The Kurdish region's security council said "peshmerga forces entered Sinjar town from all four directions to clear remaining [IS] terrorists from the area".
Peshmerga commander Khalaf Murad Atto said there were still IS suicide bombers in the town, while Yazidi fighter Rasho Murad said snipers and bombs remained a threat.
Sinjar has been pounded by US-led air strikes and Kurdish artillery fire targeting IS positions, which sent massive columns of smoke drifting up from the town on Thursday.
The coalition carried out 36 strikes against jihadists in the Sinjar area on Wednesday and Thursday, and 15 more across the border in Al-Hol, where Syrian Kurdish forces and their Arab allies are battling IS.
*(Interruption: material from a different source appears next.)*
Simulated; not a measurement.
{"formula": "Yb2Te5O13", "space_group": "P-1", "property": "electric field gradients and quadrupole couplings", "method": {"name": "r²SCAN+rVV10", "program": "dft", "known_error": "In our tests on 74 crystals, none a known magnet or with a U, 83 quadrupole couplings lay typically 10% from the measured ones, but small ones can be far off, and in four salts with nearly degenerate d orbitals Fe's Mössbauer splittings were mostly 1.6 to 3 times too large."}, "notes": ["The gradients are for atoms at rest. Vzz is the tensor's principal value of largest size. A coupling is the size of eQVzz/h, for the isotope's tabulated quadrupole moment Q (Stone, IAEA, INDC(NDS)-0833, 2021). A site's number counts its element's sites in the structure's order.", "Spin–orbit coupling is left out, which can move the gradients at and beside Yb and Te. In our tests it moved some heavy elements' by next to nothing, and Bi's in Bi₂Se₃ by over half.", "The gradients are those of the magnetic state, whose order, uneven filling of the orbitals or slight distortion can give a site a gradient or an asymmetry that the structure's symmetry forbids. Where it makes a site's atoms differ, the largest is given. An NQR line leaves out the hyperfine field of that order, which would split it.", "The remaining notes are on the crystal's structure and ground state.", "r²SCAN binds trivalent Yb too weakly, by about 0.6 eV for each Yb atom beyond its usual error, and divalent YbCl₂ by 0.4, in our tests against measurement. It also puts Yb's filled 4f levels too high, which narrows the gap of a compound of divalent Yb or closes it.", "Beside the open 4f shell of trivalent Ce, Eu or Yb, the gap in r²SCAN+rVV10 usually opens at the 4f levels, and was 4 to 8 times too narrow in our tests on five oxides.", "r²SCAN+rVV10 can choose the wrong magnetic order, or give one to a crystal that really has none."], "caution": "Some of these results are doubtful; see the notes after them.", "structure": {"cell": {"a": 6.854, "b": 8.581, "c": 10.42, "alpha": 88.43, "beta": 86.63, "gamma": 74.73}, "sites": [["Yb", "2i", 0.0005, 0.2603, 0.2614], ["Yb", "2i", 0.4486, 0.4709, 0.3195], ["Te", "2i", 0.1271, 0.3494, 0.6047], ["Te", "2i", 0.1573, 0.804, 0.1348], ["Te", "2i", 0.2728, 0.396, 0.9811], ["Te", "2i", 0.2912, 0.8804, 0.4706], ["Te", "2i", 0.4362, 0.905, 0.8027], ["O", "2i", 0.0426, 0.3515, 0.0648], ["O", "2i", 0.0578, 0.8215, 0.5362], ["O", "2i", 0.0626, 0.2696, 0.7802], ["O", "2i", 0.0624, 0.0162, 0.1915], ["O", "2i", 0.1272, 0.4924, 0.3981], ["O", "2i", 0.2337, 0.4995, 0.6845], ["O", "2i", 0.3137, 0.7351, 0.7905], ["O", "2i", 0.3275, 0.2241, 0.2782], ["O", "2i", 0.3367, 0.7391, 0.2678], ["O", "2i", 0.3369, 0.5132, 0.1154], ["O", "2i", 0.3448, 0.9847, 0.6228], ["O", "2i", 0.4588, 0.1921, 0.0171], ["O", "2i", 0.4676, 0.6724, 0.4981]], "relaxed_in": "r²SCAN+rVV10", "starting_structure": "a measured one from the Crystallography Open Database"}, "values": {"sites": {"Yb1": {"Vzz_1e21_V_per_m2": null}, "Yb2": {"Vzz_1e21_V_per_m2": null}, "Te1": {"Vzz_1e21_V_per_m2": -49.9, "asymmetry": 0.45}, "Te2": {"Vzz_1e21_V_per_m2": -49.3, "asymmetry": 0.36}, "Te3": {"Vzz_1e21_V_per_m2": -49.4, "asymmetry": 0.12}, "Te4": {"Vzz_1e21_V_per_m2": -48.1, "asymmetry": 0.18}, "Te5": {"Vzz_1e21_V_per_m2": -52.4, "asymmetry": 0.37}, "O1": {"Vzz_1e21_V_per_m2": 10.5, "asymmetry": 0.07, "Vzz_axis": "towards a neighbouring Te", "isotope": "17O", "quadrupole_coupling_size_MHz": 6.53, "highest_NQR_line_MHz": 1.96}, "O2": {"Vzz_1e21_V_per_m2": 10.5, "asymmetry": 0.33, "Vzz_axis": "towards a neighbouring Te", "isotope": "17O", "quadrupole_coupling_size_MHz": 6.5, "highest_NQR_line_MHz": 1.91}, "O3": {"Vzz_1e21_V_per_m2": 13.0, "asymmetry": 0.57, "Vzz_axis": "at 23° to its shortest bond (to Te)", "isotope": "17O", "quadrupole_coupling_size_MHz": 8.06, "highest_NQR_line_MHz": 2.29}, "O4": {"Vzz_1e21_V_per_m2": 8.63, "asymmetry": 0.35, "Vzz_axis": "towards a neighbouring Te", "isotope": "17O", "quadrupole_coupling_size_MHz": 5.34, "highest_NQR_line_MHz": 1.56}, "O5": {"Vzz_1e21_V_per_m2": 9.97, "asymmetry": 0.29, "Vzz_axis": "towards a neighbouring Te", "isotope": "17O", "quadrupole_coupling_size_MHz": 6.17, "highest_NQR_line_MHz": 1.82}, "O6": {"Vzz_1e21_V_per_m2": 9.6, "asymmetry": 0.18, "Vzz_axis": "towards a neighbouring Te", "isotope": "17O", "quadrupole_coupling_size_MHz": 5.94, "highest_NQR_line_MHz": 1.77}, "O7": {"Vzz_1e21_V_per_m2": 11.1, "asymmetry": 0.25, "Vzz_axis": "towards a neighbouring Te", "isotope": "17O", "quadrupole_coupling_size_MHz": 6.85, "highest_NQR_line_MHz": 2.03}, "O8": {"Vzz_1e21_V_per_m2": 11.3, "asymmetry": 0.33, "Vzz_axis": "towards a neighbouring Te", "isotope": "17O", "quadrupole_coupling_size_MHz": 6.99, "highest_NQR_line_MHz": 2.05}, "O9": {"Vzz_1e21_V_per_m2": 10.3, "asymmetry": 0.2, "Vzz_axis": "towards a neighbouring Te", "isotope": "17O", "quadrupole_coupling_size_MHz": 6.36, "highest_NQR_line_MHz": 1.89}, "O10": {"Vzz_1e21_V_per_m2": 9.96, "asymmetry": 0.27, "Vzz_axis": "towards a neighbouring Te", "isotope": "17O", "quadrupole_coupling_size_MHz": 6.16, "highest_NQR_line_MHz": 1.82}, "O11": {"Vzz_1e21_V_per_m2": 10.5, "asymmetry": 0.39, "Vzz_axis": "at 14° to its shortest bond (to Te)", "isotope": "17O", "quadrupole_coupling_size_MHz": 6.52, "highest_NQR_line_MHz": 1.9}, "O12": {"Vzz_1e21_V_per_m2": 10.6, "asymmetry": 0.37, "Vzz_axis": "at 15° to its shortest bond (to Te)", "isotope": "17O", "quadrupole_coupling_size_MHz": 6.55, "highest_NQR_line_MHz": 1.92}, "O13": {"Vzz_1e21_V_per_m2": 11.0, "asymmetry": 0.09, "Vzz_axis": "towards a neighbouring Te", "isotope": "17O", "quadrupole_coupling_size_MHz": 6.81, "highest_NQR_line_MHz": 2.04}}}, "ground_state": {"method": "r²SCAN+rVV10", "program": "dft", "energy_above_hull_meV_per_atom": 1, "magnetic_order": "antiferromagnetic", "kind_of_order_is_decided_in_this_method": false}, "notes_on_the_results": {"notes": ["In 10²¹ V/m², Vzz comes out as −13.4 (asymmetry 0.54) at Yb1 and −12.7 (asymmetry 0.75) at Yb2. That isn't given as a value, since the f shell may be partly filled, and this calculation can't be relied on for which of its orbitals are filled.", "The remaining notes are on the crystal's structure and ground state.", "One compound that might be among its lowest competing phases, Yb₃Te₄O₁₁ (structure by analogy, space group P-1, with 36 atoms in its primitive cell), went uncalculated, so the energy above the hull may be too low.", "The magnetic order is undecided, since the lowest states are too close to rank with confidence.", "The ground state's band edges weren't searched for again with spin–orbit coupling, so its gap with that may be too wide."]}, "run_times": {"this_property": ["r²SCAN+rVV10 single point with electric field gradients, with its SCF unconverged (40 atoms, 72 k-points, spin-polarised): 22 min on 16 vCPUs (AMD EPYC).", "r²SCAN+rVV10 single point with electric field gradients (40 atoms, 72 k-points, spin-polarised): 20 min on 32 vCPUs (Intel Xeon).", "r²SCAN+rVV10 single point, with its SCF unconverged (40 atoms, 72 k-points, spin-polarised): 20 min on 16 vCPUs (AMD EPYC).", "r²SCAN+rVV10 single point (40 atoms, 72 k-points, spin-polarised): 33 min on 32 vCPUs (AMD EPYC).", "Together these used 39 vCPU-hours."]}}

In a rare admission on Thursday, the Pentagon said US ground forces advising the Kurds on their offensive were close enough to the front to identify IS targets and call in strikes.
On Thursday, Kurdish forces cut the key highway that links IS-held areas in Iraq and Syria.
"Sinjar sits astride Highway 47, which is a key and critical resupply route" for IS, said Colonel Steve Warren, spokesman for the international operation against IS.
"By seizing Sinjar, we'll be able to cut that line of communication, which we believe will constrict [IS's] ability to resupply themselves, and is a critical first step in the eventual liberation of Mosul," said Warren, referring to the jihadists' main hub in Iraq.